▶ _Task requirements_: Gather each line of the entries below that includes "alloy".

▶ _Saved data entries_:
+ + + + + + +

Simulation summary

Crystal; Space group; Case; Method; Remark; Result; experiment
triclinic Ta2WV3C6; P-1, No. 2; Ti_V (site 2 of 2), on 1 of 6 sublattice sites; v2-sregTM; -; DOS near EF (about ±0.4 eV) 0.407 states/eV per atom; -
monoclinic Sc5S7; C2/m, No. 12; V_Sc (q = 0) (site 1 of 3), 36-site supercell; r2SCAN; -; DOS near EF (about ±0.4 eV) 0.014 states/eV per atom; -
trigonal Ru2Co5Cu5; P3m1, No. 156; Au_Co (site 5 of 5), doped with 20% gold; HSE12s; -; "DOS near EF (about ±0.4 eV) 0.331 states/eV per atom; spin polarization ratio near the Fermi energy -24.76 %; total magnetization of the cell 11.72 μB; maximum site-projected spin moment 2.394 μB"; -
trigonal Ga2Al4N5P; P3m1, No. 156; -; vdW-DF2; -; DOS near EF (about ±0.4 eV) 0.044 states/eV per atom; -
hexagonal Zr5Sn3N; P63/mcm, No. 193; -; r2SCAN; -; DOS near EF (about ±0.4 eV) 0.501 states/eV per atom; -
ZrTiAu6; C2/m; neutral Zr vacancy, 32-atom cell; PBEsol; -; DOS near EF (about ±0.4 eV) 0.633 states/eV per atom; -
triclinic SnSi5C2Ge4; P1, No. 1; V_Si (q = 0) (site 3 of 5), 24-site supercell; GFN1-xTB (tight binding); -; DOS near EF (about ±0.4 eV) 0.270 states/eV per atom; -
hexagonal TaCo; P63/mmc, No. 194; Ta_Co (q = 0), 36-site supercell; r²SCAN+rVV10; -; DOS near EF (about ±0.4 eV) 1.019 states/eV per atom; -
trigonal RuCoCu2Al6; P3m1, No. 156; -; OFR2; -; DOS near EF (about ±0.4 eV) 0.393 states/eV per atom; -
monoclinic V5S8; C2/m, No. 12; -; HSE06; doubtful: the run may have ended in a false, metastable or unconverged electronic or spin state; "DOS near EF (about ±0.4 eV) 0.186 states/eV per atom; spin polarization ratio near the Fermi energy 60.99 %; maximum site-projected spin moment 2.051 μB"; ordered moment = 1.5 μB (for V, neutron diffraction)
TiMnFePt; F-43m; neutral Mn vacancy, 32-atom cell; PBEsol; -; "DOS near EF (about ±0.4 eV) 0.737 states/eV per atom; spin polarization ratio near the Fermi energy 22.68 %; total magnetization of the cell 33.7 μB; maximum site-projected spin moment 3.259 μB"; -
trigonal TiMo3Se2Te6; P3m1, No. 156; V_Mo (q = 0) (site 3 of 3), 36-site supercell; rev-vdW-DF2; -; DOS near EF (about ±0.4 eV) 0.517 states/eV per atom; -
tetragonal Ni3Cu; P4/mmm, No. 123; Ag_Cu, on 1 of 8 sublattice sites; r2SCAN; -; "DOS near EF (about ±0.4 eV) 0.998 states/eV per atom; spin polarization ratio near the Fermi energy -68.96 %; total magnetization of the cell 15.67 μB; maximum site-projected spin moment 0.805 μB"; -
Cu3Au-type NbIr3; -; Sb_Ir, on 1 of 24 sublattice sites; r²SCAN+SOC; -; DOS near EF (about ±0.4 eV) 0.387 states/eV per atom; -
orthorhombic V2Mo2Ge3Si5; Amm2, No. 38; -; r2SCAN; -; DOS near EF (about ±0.4 eV) 0.342 states/eV per atom; -
cubic CuIn4AlO8; F-43m, No. 216; V_In (q = 0), 28-site supercell; HSE06; -; "DOS near EF (about ±0.4 eV) 0.003 states/eV per atom; total magnetization of the cell 3 μB; maximum site-projected spin moment 0.952 μB"; -
tetragonal HfNbCN; P4mm, No. 99; -; HSE06; -; DOS near EF (about ±0.4 eV) 0.281 states/eV per atom; -
monoclinic Cd5HgO6; C2/m, No. 12; Zn_Cd (site 2 of 3), on 1 of 15 sublattice sites; PBEsol; doubtful: the average over energy may be far from the value at the Fermi level itself, and can even change the other way; DOS near EF (about ±0.4 eV) 0.284 states/eV per atom; -
tetragonal Pd4CuNiIn6; I4/mmm, No. 139; -; PBEsol; -; "DOS near EF (about ±0.4 eV) 0.309 states/eV per atom; VRH shear modulus G 33.78 GPa; modulus of elasticity (Hill average) 93.32 GPa; maximum zone-centre vibrational frequency of the computational cell 174.6 cm⁻¹; mixing enthalpy with respect to P4/mmm Pd2CuIn3 and P4/mmm Pd2NiIn3 -0.912 meV per atom; ν (Hill average) 0.382"; -
monoclinic La3Au8In3; C2/m, No. 12; V_Au (q = 0) (6-fold site), 28-site supercell; mBEEF; -; DOS near EF (about ±0.4 eV) 0.528 states/eV per atom; -
cubic TiNbFe4; F-43m, No. 216; -; LDA; -; "DOS near EF (about ±0.4 eV) 1.428 states/eV per atom; spin polarization ratio near the Fermi energy -9.82 %"; -
Ti2IrRhNi2Al2; P-4m2; -; PBEsol; -; DOS near EF (about ±0.4 eV) 0.805 states/eV per atom; -
tetragonal CrRuIr6; P4/mmm, No. 123; Ag_Ru, on 1 of 4 sublattice sites; r2SCAN; -; "DOS near EF (about ±0.4 eV) 0.843 states/eV per atom; spin polarization ratio near the Fermi energy 12.15 %; maximum site-projected spin moment 2.560 μB"; -
NiAg2Al3; P-6m2; neutral Al vacancy (3-fold site), 24-atom cell; r2SCAN; -; DOS near EF (about ±0.4 eV) 0.332 states/eV per atom; -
ordered K1.5Na0.5Mo0.5W0.5O4 (P3m1, #156), under uniaxial strain of +1% in the [11-20] direction
functional: HSE
remark: doubtful: the cells may differ in a second way, such as a distortion that only some of them made, so their differences needn't come from the stated change
unit cell dimension a: 6.082 angstrom
lattice parameter c: 7.695 angstrom
average nearest-neighbor distance: 2.000 angstrom
shortest Mo–neighbor distance in the first coordination shell: 1.742 angstrom
d_max from Mo to its first coordination shell: 1.763 angstrom

RbCrF6 (R-3), -1.2% biaxial strain in the (0001) plane
functional: r²SCAN
unit cell dimension a: 7.368 angstrom
lattice parameter c: 7.477 angstrom
D_calc: 3.564 g/cm3
average nearest-neighbor distance: 1.910 angstrom
shortest F–neighbor distance in the first coordination shell: 1.768 angstrom
d_max from F to its first coordination shell: 1.768 angstrom

Al5NP4 (I-4)
functional: r²SCAN
unit cell dimension a: 8.273 angstrom
lattice parameter c: 5.245 angstrom
D_calc: 2.524 g/cm3
average nearest-neighbor distance: 2.146 angstrom

Sr3Sc2Cu2O5Se2 (I4/mmm, #139)
functional: r²SCAN
unit cell dimension a: 4.100 angstrom
lattice parameter c: 26.68 angstrom
D_calc: 5.316 g/cm3
average nearest-neighbor distance: 2.301 angstrom

TaGa3 (Fmmm, #69)
functional: r²SCAN
unit cell dimension a: 5.359 angstrom
lattice parameter b: 5.358 angstrom
lattice parameter c: 8.671 angstrom
D_calc: 10.41 g/cm3
average nearest-neighbor distance: 2.679 angstrom
average distance between Ga and its 12 nearest neighbours: 2.812 angstrom

MgCd2Zn4O7 (Cm, #8), (001) plane strained biaxially by +0.5%
functional: HSE
unit cell dimension a: 10.38 angstrom
lattice parameter b: 3.103 angstrom
lattice parameter c: 9.374 angstrom
D_calc: 6.885 g/cm3
average nearest-neighbor distance: 2.124 angstrom
shortest O–neighbor distance in the first coordination shell: 2.075 angstrom

Sn2PbSi (I-42d, #122), under uniaxial strain of -2% in the [110] direction
functional: r²SCAN
unit cell dimension a: 6.332 angstrom
lattice parameter c: 12.75 angstrom
D_calc: 6.146 g/cm3
average nearest-neighbor distance: 2.680 angstrom
shortest Sn–neighbor distance in the first coordination shell: 2.612 angstrom
d_max from Sn to its first coordination shell: 2.901 angstrom

1T-niobium ditelluride, under uniaxial strain of -1% in the [1-100] direction
functional: r2SCAN+D3(BJ)
unit cell dimension a: 3.663 angstrom
lattice parameter c: 6.873 angstrom
D_calc: 7.196 g/cm3
average nearest-neighbor distance: 2.790 angstrom
shortest Nb–neighbor distance in the first coordination shell: 2.790 angstrom
d_max from Nb to its first coordination shell: 2.796 angstrom
measured: NbTe2 (P-3m1): a = 3.66 Å (nanostructure); unstrained NbTe2 (hexagonal): density 7.6 g/cm³ (298 K)

La2PdCu (Amm2, #38)
functional: r²SCAN
unit cell dimension a: 4.631 angstrom
lattice parameter b: 3.979 angstrom
lattice parameter c: 11.07 angstrom
D_calc: 7.290 g/cm3
average nearest-neighbor distance: 2.958 angstrom

TiNi2 (Fd-3m)
functional: r²SCAN
unit cell dimension a: 6.646 angstrom
D_calc: 7.479 g/cm3
average nearest-neighbor distance: 2.485 angstrom
average distance between Ni and its 6 nearest neighbours: 2.350 angstrom

Au2AgZn (P4/mmm, #123), external pressure of 12 GPa
functional: r²SCAN
unit cell dimension a: 2.936 angstrom
lattice parameter c: 7.104 angstrom
D_calc: 15.38 g/cm3
average nearest-neighbor distance: 2.685 angstrom
shortest Ag–neighbor distance in the first coordination shell: 2.834 angstrom
d_max from Ag to its first coordination shell: 2.936 angstrom

BaAg3In (I4mm, #107)
functional: r²SCAN
unit cell dimension a: 5.071 angstrom
lattice parameter c: 10.18 angstrom
D_calc: 7.301 g/cm3
average nearest-neighbor distance: 2.931 angstrom

SbTe5 (P2/m, #10)
functional: r²SCAN
unit cell dimension a: 5.845 angstrom
lattice parameter b: 4.279 angstrom
lattice parameter c: 8.040 angstrom
D_calc: 6.293 g/cm3
average nearest-neighbor distance: 2.978 angstrom
angle β between the conventional lattice vectors a and c: 94.54 °

MoPt2-type WPt2, (001) plane strained biaxially by +1%
functional: r²SCAN
unit cell dimension a: 2.799 angstrom
lattice parameter b: 3.997 angstrom
lattice parameter c: 8.242 angstrom
D_calc: 20.68 g/cm3
average nearest-neighbor distance: 2.723 angstrom
shortest Pt–neighbor distance in the first coordination shell: 2.699 angstrom

BaMg2P2 (Fddd)
functional: r²SCAN
unit cell dimension a: 8.381 angstrom
lattice parameter b: 10.78 angstrom
lattice parameter c: 11.21 angstrom
D_calc: 3.251 g/cm3
average nearest-neighbor distance: 2.678 angstrom

AlB2-type manganese diboride (P6/mmm, #191), under uniaxial strain of -0.75% in the [1-100] direction
functional: r²SCAN
unit cell dimension a: 2.989 angstrom
lattice parameter c: 3.024 angstrom
D_calc: 5.408 g/cm3
average nearest-neighbor distance: 1.913 angstrom
shortest B–neighbor distance in the first coordination shell: 1.724 angstrom
d_max from B to its first coordination shell: 1.733 angstrom
measured: unstrained MnB2 (C32, P6/mmm): a = 3.008 Å; unstrained MnB2 (P6/mmm): density 5.3 g/cm³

Calculated properties

clean Si(001)-2×1, band of the symmetric Si-Cl stretch of Cl bonded to Si (mixed with the motion of the slab's own bonds; Si-Si stretch of Si bonded to three Cl and Si; one mode per cell) at the reacting site after the step SiHCl3(g) → SiCl3* + H* (at the two atoms of one dimer (bare Si and bare Si)), 2.4 nm² cell by r2SCAN+rVV10 (remark: the product may have lower forms; less sure, as it couples to atoms that were held) => harmonic wavenumber 375 cm-1, harmonic wavenumber with D in place of H 373 cm-1
4H-SiC (P6_3mc, No. 186), H interstitial defect neighboring a H interstitial defect, 4H polytype, charge 0, C3v symmetry, local vibrational mode: the 3rd highest of 3, mainly a rattling of the whole H2 molecule by HSE06 at r2SCAN's lattice => harmonic wavenumber 1015 cm-1
(2×1)-reconstructed Ge(100) surface with each dimer capped by one OH and one H and all OH on the same side of the row, band of the antisymmetric deformation of CH3 bonded to N (mixed with the antisymmetric deformation of CH3 bonded to C; scissor of CH2 bonded to C and N; 6 modes per cell) at the reacting site after the step O-H* + Hf(NEtMe)4 → O-Hf(NEtMe)3* + HNEtMe, computational cell 1.3 nm² in area by rev-vdW-DF2 (remark: the product may have lower forms) => harmonic wavenumber (intensity-weighted mean) 1436 cm-1
gaseous NiOF, name: fluorooxonickel by ωB97X-D3(BJ) => harmonic wavenumber (mode 1 of 4 in ascending order) 166 cm-1, harmonic wavenumber (mode 2 of 4 in ascending order) 171 cm-1, harmonic wavenumber (mode 3 of 4 in ascending order) 654 cm-1, harmonic wavenumber (mode 4 of 4 in ascending order) 879 cm-1
AlN(10-10), with one NH2 on each top Al and one H on each top N, loss peak (mostly the N-H stretch of weakly hydrogen-bonded NH bonded to three Al) in the infrared difference spectrum (after less before, reacting groups only, field normal to the surface, 20 cm-1 line width) of the step N-H* + Hf(NEtMe)4 → N-Hf(NEtMe)3* + HNEtMe, 0.9 nm² cell by r2SCAN+rVV10 (remark: noisy force constants; the product may have lower forms) => harmonic wavenumber 3293 cm-1
HfO2 (Pca2_1, No. 29), O vacancy defect neighboring a H interstitial defect, charge +1, at a 3-fold site of O, C1 symmetry, local vibrational mode: the 2nd highest of 3 by HSE06 at r2SCAN's lattice (remark: the H fills the vacancy) => harmonic wavenumber 987 cm-1
monoclinic Ga2O3, O self-interstitial neighboring an O self-interstitial, charge +2, at a 3-fold site of O, C1 symmetry, local vibrational mode: the 2nd highest of 2, shared by the defect's O and O by HSE06 at r2SCAN's lattice (remark: its lab check passed, but had no case like this) => harmonic wavenumber 1030 cm-1
SiO2 (amorphous, surface OH: 4.1 nm⁻²), band of the symmetric C-H stretch of CH3 bonded to C (2 modes per cell) at the reacting site after the step O-H* + Hf(NEtMe)4 → O-Hf(NEtMe)3* + HNEtMe, computational cell 1.5 nm² in area by r2SCAN+rVV10 (remark: such values missed their lab check in r2SCAN+rVV10; one small patch, and a learned potential made the glass; the product may have lower forms) => harmonic wavenumber (intensity-weighted mean) 3025 cm-1, anharmonic wavenumber (Morse estimate) 2897 cm-1, harmonic wavenumber with D in place of H 2173 cm-1
InGaZnO4 (P2/m, No. 10), O self-interstitial neighboring an O self-interstitial, Ga and Zn ordered in rows, charge -2, C1 symmetry, local vibrational mode: the highest of 2, mainly a stretch of O-O by DFT-r2SCAN (remark: its lab check passed, but had no case like this; the structure may be metastable in r2SCAN; may depend on the cell's size and k-points) => harmonic wavenumber 885 cm-1, harmonic wavenumber (¹⁸O in place of ¹⁶O at both of the defect's O) 860 cm-1, harmonic wavenumber (¹⁸O in place of ¹⁶O at an O 1.50 Å from the defect's O) 861 cm-1
OH-terminated α-Al2O3(0001) with 15.3 bridging OH nm⁻², band of the bend of OH bonded to two Al (the highest in wavenumber of 3 such; 4 modes per cell) at the reacting site after the step O-H* + MoF6 → O-MoF5* + HF, computational cell 1.4 nm² in area by DFT-PBEsol (remark: such values missed their lab check in r2SCAN+rVV10; the product may have lower forms) => harmonic wavenumber (intensity-weighted mean) 943 cm-1
β-Si3N4, N self-interstitial, charge 0, C1 but nearly Cs symmetry, local vibrational mode: the highest of 2, mainly a stretch of N-N by HSE06 at r2SCAN's lattice => harmonic wavenumber 1600 cm-1
gaseous BH2, name: boron dihydride by ωB97X-D3(BJ) => harmonic wavenumber (mode 1 of 3 in ascending order) 998 cm-1, harmonic wavenumber (mode 2 of 3 in ascending order) 2593 cm-1, harmonic wavenumber (mode 3 of 3 in ascending order) 2760 cm-1
clean Ru(0001) surface, band of the up-and-down vibration of H bonded to three Ru (one mode per cell) at the reacting site before the step Et* + H* → C2H6 (earlier: C2H6 dissociates at a bond to H), computational cell 1.0 nm² in area by DFT-PBEsol (remark: such values missed their lab check in r2SCAN+rVV10) => harmonic wavenumber 1154 cm-1
hydroxylated rutile SnO2(110), with 4.7 terminal OH and 4.7 bridging OH per nm², band of the bend of OH bonded to Sn (6 modes per cell), computational cell 1.3 nm² in area by rev-vdW-DF2 (remark: such values missed their lab check in r2SCAN+rVV10) => harmonic wavenumber (intensity-weighted mean) 922 cm-1
gaseous SbFCl2⁻, doublet, anion of: dichlorofluoroantimony by ωB97X-D3(BJ) => harmonic wavenumber (mode 1 of 6 in ascending order) 44 cm-1, harmonic wavenumber (mode 2 of 6 in ascending order) 85 cm-1, harmonic wavenumber (mode 3 of 6 in ascending order) 198 cm-1, harmonic wavenumber (mode 4 of 6 in ascending order) 226 cm-1, harmonic wavenumber (mode 5 of 6 in ascending order) 246 cm-1, harmonic wavenumber (mode 6 of 6 in ascending order) 586 cm-1
HfZrO4 (Pc, No. 7), Sr-on-Hf substitution neighboring a H interstitial defect, polar orthorhombic phase, Hf and Zr in alternate (001) planes, charge -1, C1 symmetry, local vibrational mode: the 2nd highest of 2, a bend or wag of H across its bond to O by HSE06 at r2SCAN's lattice => harmonic wavenumber 981 cm-1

Calculated properties

Task: estimate the PBEsol result for the TaNbN2 (11-20) surface in P-6m2 (5.9-Å-thick slab).
Answer: calculated band gap Eg 0.00 eV

Task: estimate the HSE06@PBE result for an isolated sheet of aluminum nitride (AlN).
Answer: calculated band gap Eg 4.05 eV

Task: estimate the r²SCAN+rVV10 result for an isolated sheet of Sb4Se3Te3 in Cm (3 monolayers).
Answer: calculated band gap Eg 0.28 eV
When bulk Sb2Se1.5Te1.5 (alloy) is measured, the optical gap is 0.09 eV (optical properties).

Task: estimate the HSEsol result for SnPbSi4Ge6 in C2.
Answer: calculated band gap Eg 0.30 eV

Task: estimate the HSEsol result for the (0001) surface of geikielite (MgTiO3) in R-3 (4.6 Å film).
Answer: calculated band gap Eg 5.03 eV
Experiment gives bulk MgTiO3 (R-3) a band gap of 3.7 eV (298 K).

Q: What does PBE give for the (100) surface of NbWO4 in I-4m2 (8.0 Å film)?
A: The calculated band gap Eg is 0.00 eV.

Q: What does PBE give for the Cu2Al3 (10-10) surface in P-3m1 (14.4-Å-thick slab)?
A: The calculated band gap Eg is 0.00 eV.

Q: What does HSE06 give for the (110) surface of zinc-blende BP in F-43m (19.2 Å film)?
A: The calculated band gap Eg is 1.12 eV.
As measured, bulk BP (zincblende, F-43m) has a band gap of 2.1 eV (300 K).

Q: What does PBEsol give for BaSiN2 in Cmce?
A: The calculated band gap Eg is 2.92 eV.
In the lab, BaSiN2 (Cmce) shows a band gap of 4.1 eV (powder, diffuse reflectance).

Q: What does HSE06@PBE give for MgZn3Sn2Si2N8 in C2?
A: The calculated band gap Eg is 2.67 eV.

Task: estimate the PBE+D3(BJ) result for InGaSe2 in R3m.
Answer: calculated band gap Eg 0.29 eV

Task: estimate the PBE result for a (110) thin film of NiFe (~9 Å slab cut parallel to {100} of the cubic parent structure, with Cu occupying the outermost Fe sites).
Answer: calculated band gap Eg 0.00 eV

Q: What does LDA give for the (110) surface plane of titanium nitride (TiN) (4.5-Å-thick slab)?
A: The calculated band gap Eg is 0.00 eV.
In experiments on bulk TiN (rock-salt (B1), Fm-3m), the band gap is 0 eV (a metal, no gap).

Task: estimate the GW (G0W0 from PBE) result for zinc metasilicate (ZnSiO3) in R32.
Answer: calculated band gap Eg 5.13 eV

Q: What does LDA give for Rb2CaHfSe4 in C2/m?
A: The calculated band gap Eg is 0.84 eV.

Task: estimate the HSE06@PBE result for the (010) surface plane of cadmium stannate (Cd2SnO4) in Pbam (15.2-Å-thick slab).
Answer: calculated band gap Eg 1.73 eV

Task: estimate the PBE+D3 result for the NaCl-type barium selenide (110) surface (4.7-Å-thick slab).
Answer: calculated band gap Eg 2.46 eV
Experimentally, bulk BaSe (Fm-3m) has a band gap of 3.7 eV.

Task: estimate the PBEsol result for the CaBi2 (001) surface in Cmcm (4.5-Å-thick slab).
Answer: calculated band gap Eg 0.00 eV
As measured, bulk CaBi2 (Cmcm) has a band gap of 0 eV (a metal, no gap).

Q: What does PBE give for a sheet of Ge4H (with F for the outermost H) (remark: doubtful: the gap is so narrow that the bands may be crossed or inverted)?
A: The calculated band gap Eg is 0.02 eV.

Task: estimate the PBE+D3(BJ) result for Al5AsSb4 in R3m.
Answer: calculated band gap Eg 0.51 eV

Task: estimate the revPBE+D3(BJ) result for the chalcopyrite magnesium silicon arsenide (110) surface in I-42d (6.3-Å-thick slab).
Answer: calculated band gap Eg 0.43 eV
Measurements on bulk MgSiAs2 (I-42d) find an optical gap of 1.83 eV (at an unstated temperature).

Task: estimate the r2SCAN result for the (001) surface plane of iridium ditelluride (IrTe2) in C2/m (8.8-Å-thick slab).
Answer: calculated band gap Eg 0.00 eV
Measurements on bulk IrTe2 (C2/m) find a band gap of 0 eV (a metal, no gap).

Task: estimate the revPBE result for a (001) thin film of strontium sulfide (SrS) (ca. 12 Å thick, outermost strontium exchanged for lead).
Answer: calculated band gap Eg 1.48 eV

Q: What does HSE06@PBE give for the Ga3AlP2As2 (010) surface in Cm (3.9-Å-thick slab)?
A: The calculated band gap Eg is 2.46 eV.

Q: What does rev-vdW-DF2 give for Pt2Si3 in P6_3/mmc?
A: The calculated band gap Eg is 0.00 eV.

Task: estimate the PBE0 result for TaVO5 in Pmc2_1.
Answer: calculated band gap Eg 3.47 eV

Task: estimate the PBE0 result for ZrSn3O8 in I-42m.
Answer: calculated band gap Eg 4.21 eV

Q: What does PBEsol give for Al7InGa2As4Sb6 in Pm?
A: The calculated band gap Eg is 0.30 eV.

Task: estimate the PBEsol result for the NiCu4 (10-11) surface in R-3m (8.6-Å-thick slab).
Answer: calculated band gap Eg 0.00 eV
As measured, bulk Cu0.8Ni0.2 (alloy) has a band gap of 0 eV (metallic, no gap).

Task: estimate the HSE06@PBE result for Si2GeN4 in P2_1/m.
Answer: calculated band gap Eg 4.97 eV

Q: What does HSE06 give for Bi4S3Te3 in C2/m (remark: doubtful: the step to a band edge, which was taken from another method's bands, may not hold here)?
A: The calculated band gap Eg is 0.00 eV.
When Bi2Te1.5S1.5 (alloy, R-3m) is measured, the band gap is 0.2 eV (ARPES at 10-80 K).

Task: estimate the PBE result for Mg2GeSnN4 in Pc.
Answer: calculated band gap Eg 1.71 eV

+ + + + + + +

▶ _Your response_:
When bulk Sb2Se1.5Te1.5 (alloy) is measured, the optical gap is 0.09 eV (optical properties).
As measured, bulk Cu0.8Ni0.2 (alloy) has a band gap of 0 eV (metallic, no gap).
When Bi2Te1.5S1.5 (alloy, R-3m) is measured, the band gap is 0.2 eV (ARPES at 10-80 K).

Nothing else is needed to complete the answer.